Donohue said the league’s goal heading into its second season was to “find out who the best 126 players are in the world, period,” referring to the total number of roster spots in the NBA 2K League, which will feature 21 six-person teams this year. But he seemed to acknowledge that the league’s original process wasn’t a strict meritocracy.
In early February, the league held a tournament in Hong Kong, its first international qualifying event. Known as the APAC Invitational, the two-day tournament featured NBA 2K competitors from Australia, China, Hong Kong, New Zealand, the Philippines, and Taiwan. Six of the 150 new players in the 2019 draft pool came from that event, people whom Donohue described as “players we found that maybe the combine wouldn’t have found on its own.” In all, the group of 150 includes 22 non-U.S. players.
Of course, it remains to be seen how many of those new entrants will actually be taken in the draft, which will be held Tuesday, March 5, at the Barclays Center in Brooklyn at 5 p.m. ET, and will be livestreamed on Twitch. The teams will be picking from a total of 198 esports athletes eligible for the draft: In addition to the 150 potential draftees from the online tryout and APAC Invitational, the pool will feature 48 members of the 2018 draft class who were not retained or chosen in September’s expansion draft. But the 21 teams are making only 74 selections, meaning that 124 people — more than 60 percent of the group — will be left in the cold at the end of the day.

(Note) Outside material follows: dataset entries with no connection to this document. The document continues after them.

formula & symmetry & functional & lowest Ce³⁺ 4f–5d absorption energy [eV] & 5d-to-4f radiative transition energy of trivalent cerium [eV] \\
\hline
AlSrSiN$_{3}$ & Cc, monoclinic & r2SCAN+U ΔSCF, scaled to measurement & 2.86 & 2.51 \\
DFT results

Bi<sub>12</sub>Rh<sub>3</sub>Fe [R-3] was studied in r²SCAN+rVV10, where its shear modulus equals 38 GPa and its Young's modulus equals 96 GPa.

First-principles data

Within r²SCAN+SOC, Sb substituting for Ir in NbIr3 in Pm-3m (1 in 24) is found to have an electronic density of states near the Fermi level (within about 0.4 eV) of 0.387 states/eV per atom.
Within hybrid DFT (HSE06), a neutral N vacancy in Th2NAsO in P3m1 (30-atom cell) is found to have a theoretical highest occupied to lowest unoccupied eigenvalue gap of 0.000 eV, a net spin magnetisation per cell of 1 μB and a maximum local spin moment of 0.059 μB.
A 2D sheet of Nb₂W₂O₁₁ in R-3m (2-layer) was studied in HSE06+D3, where its ionization potential equals 10.14 eV.
Within r²SCAN+rVV10, a neutral He interstitial in Na3MoO3F3 in R3 (30-atom cell, from the pure elements) is found to have a defect formation enthalpy ΔHf of 0.35 eV.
Computed values

According to r²SCAN, a neutral Si vacancy in Zn2SiO4-III [Pnma] (Si-rich) has a formation energy E_f of 13.59 eV.
At the r2SCAN+rVV10 level, the (010) surface of MgZn2Se2S [Cmc21] shows a surface energy σ of 0.57 J m⁻².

Brianna “icygrl” Novin, one of the women among the 144 people who made it through this season’s combine, wished everyone good luck in a tweet on Monday. “All I need is that one team willing to take a chance on me so I can show why I am here,” said Novin. “I have everything to prove and I will prove it by out working everyone and making sure my team is in the best position to win.”
“I’m aware that I’m 1 of 2 women in the draft pool this year, and I wish [icygrl] all the best of luck on her 2K success,” said Chiquita “Chiquitae126” Evans, the other female draft hopeful, in a statement to Polygon. “The only thing on my mind right now is being ready to work, and be the best teammate I can be if my name is called Tuesday.”
Correction: The 2018 draft class for the NBA 2K League contained nine players from outside the U.S., not seven. We’ve edited the article to reflect this.